● What needs to be done
Each line below from the one containing "gap 1.807 eV |" through the one containing "Fr2LiInCl6 (francium lithium" is to be given again exactly, and no line outside that span.

+---+

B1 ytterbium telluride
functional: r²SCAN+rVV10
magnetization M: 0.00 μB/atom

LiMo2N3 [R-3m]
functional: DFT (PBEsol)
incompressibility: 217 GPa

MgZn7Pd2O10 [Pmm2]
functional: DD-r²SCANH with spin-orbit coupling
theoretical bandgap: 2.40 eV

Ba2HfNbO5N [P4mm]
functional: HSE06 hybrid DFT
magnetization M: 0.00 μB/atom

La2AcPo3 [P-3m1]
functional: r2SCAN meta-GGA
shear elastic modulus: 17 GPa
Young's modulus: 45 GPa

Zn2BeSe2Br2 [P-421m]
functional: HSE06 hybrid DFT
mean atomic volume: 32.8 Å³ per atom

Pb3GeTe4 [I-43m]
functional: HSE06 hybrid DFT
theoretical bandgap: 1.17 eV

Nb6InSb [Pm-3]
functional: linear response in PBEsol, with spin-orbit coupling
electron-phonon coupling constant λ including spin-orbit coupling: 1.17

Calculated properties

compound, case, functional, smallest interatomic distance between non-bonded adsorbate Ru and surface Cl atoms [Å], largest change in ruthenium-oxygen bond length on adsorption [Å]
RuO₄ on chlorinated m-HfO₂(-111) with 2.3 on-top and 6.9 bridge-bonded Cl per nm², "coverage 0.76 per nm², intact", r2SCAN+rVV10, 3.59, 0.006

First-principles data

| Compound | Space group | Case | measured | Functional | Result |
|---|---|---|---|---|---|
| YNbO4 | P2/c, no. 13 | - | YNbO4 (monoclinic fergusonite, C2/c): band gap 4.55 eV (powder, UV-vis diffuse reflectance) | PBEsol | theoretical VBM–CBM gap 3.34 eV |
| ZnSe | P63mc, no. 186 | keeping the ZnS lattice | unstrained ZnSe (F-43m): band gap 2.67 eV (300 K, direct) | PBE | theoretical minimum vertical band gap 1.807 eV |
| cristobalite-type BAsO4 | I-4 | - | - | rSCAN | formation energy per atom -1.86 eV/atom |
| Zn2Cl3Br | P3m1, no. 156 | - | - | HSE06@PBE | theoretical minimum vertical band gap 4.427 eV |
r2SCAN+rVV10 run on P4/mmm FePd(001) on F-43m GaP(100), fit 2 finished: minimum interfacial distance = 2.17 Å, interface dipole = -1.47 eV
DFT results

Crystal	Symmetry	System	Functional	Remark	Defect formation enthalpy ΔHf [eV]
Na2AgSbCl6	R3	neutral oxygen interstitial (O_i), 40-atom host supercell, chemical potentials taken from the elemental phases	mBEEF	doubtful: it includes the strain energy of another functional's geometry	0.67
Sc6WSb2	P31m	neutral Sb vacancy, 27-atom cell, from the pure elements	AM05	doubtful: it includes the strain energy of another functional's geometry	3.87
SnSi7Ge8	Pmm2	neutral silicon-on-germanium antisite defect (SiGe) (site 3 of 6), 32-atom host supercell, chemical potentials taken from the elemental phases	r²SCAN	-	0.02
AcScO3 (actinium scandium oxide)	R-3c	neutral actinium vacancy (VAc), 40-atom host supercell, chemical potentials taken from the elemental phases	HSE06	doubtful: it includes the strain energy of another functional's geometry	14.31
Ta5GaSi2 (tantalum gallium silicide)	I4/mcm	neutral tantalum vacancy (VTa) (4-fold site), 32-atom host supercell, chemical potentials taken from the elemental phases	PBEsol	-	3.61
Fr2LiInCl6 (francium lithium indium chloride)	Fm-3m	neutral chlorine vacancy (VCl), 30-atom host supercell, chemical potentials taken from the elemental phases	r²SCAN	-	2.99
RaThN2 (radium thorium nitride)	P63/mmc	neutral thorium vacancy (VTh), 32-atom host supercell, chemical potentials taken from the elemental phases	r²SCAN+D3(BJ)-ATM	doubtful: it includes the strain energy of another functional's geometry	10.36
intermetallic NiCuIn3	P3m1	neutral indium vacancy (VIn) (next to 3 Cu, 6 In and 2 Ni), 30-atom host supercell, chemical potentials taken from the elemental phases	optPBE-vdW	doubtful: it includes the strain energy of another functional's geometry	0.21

+---+

● Final answer
| ZnSe | P63mc, no. 186 | keeping the ZnS lattice | unstrained ZnSe (F-43m): band gap 2.67 eV (300 K, direct) | PBE | theoretical minimum vertical band gap 1.807 eV |
| cristobalite-type BAsO4 | I-4 | - | - | rSCAN | formation energy per atom -1.86 eV/atom |
| Zn2Cl3Br | P3m1, no. 156 | - | - | HSE06@PBE | theoretical minimum vertical band gap 4.427 eV |
r2SCAN+rVV10 run on P4/mmm FePd(001) on F-43m GaP(100), fit 2 finished: minimum interfacial distance = 2.17 Å, interface dipole = -1.47 eV
DFT results

Crystal	Symmetry	System	Functional	Remark	Defect formation enthalpy ΔHf [eV]
Na2AgSbCl6	R3	neutral oxygen interstitial (O_i), 40-atom host supercell, chemical potentials taken from the elemental phases	mBEEF	doubtful: it includes the strain energy of another functional's geometry	0.67
Sc6WSb2	P31m	neutral Sb vacancy, 27-atom cell, from the pure elements	AM05	doubtful: it includes the strain energy of another functional's geometry	3.87
SnSi7Ge8	Pmm2	neutral silicon-on-germanium antisite defect (SiGe) (site 3 of 6), 32-atom host supercell, chemical potentials taken from the elemental phases	r²SCAN	-	0.02
AcScO3 (actinium scandium oxide)	R-3c	neutral actinium vacancy (VAc), 40-atom host supercell, chemical potentials taken from the elemental phases	HSE06	doubtful: it includes the strain energy of another functional's geometry	14.31
Ta5GaSi2 (tantalum gallium silicide)	I4/mcm	neutral tantalum vacancy (VTa) (4-fold site), 32-atom host supercell, chemical potentials taken from the elemental phases	PBEsol	-	3.61
Fr2LiInCl6 (francium lithium indium chloride)	Fm-3m	neutral chlorine vacancy (VCl), 30-atom host supercell, chemical potentials taken from the elemental phases	r²SCAN	-	2.99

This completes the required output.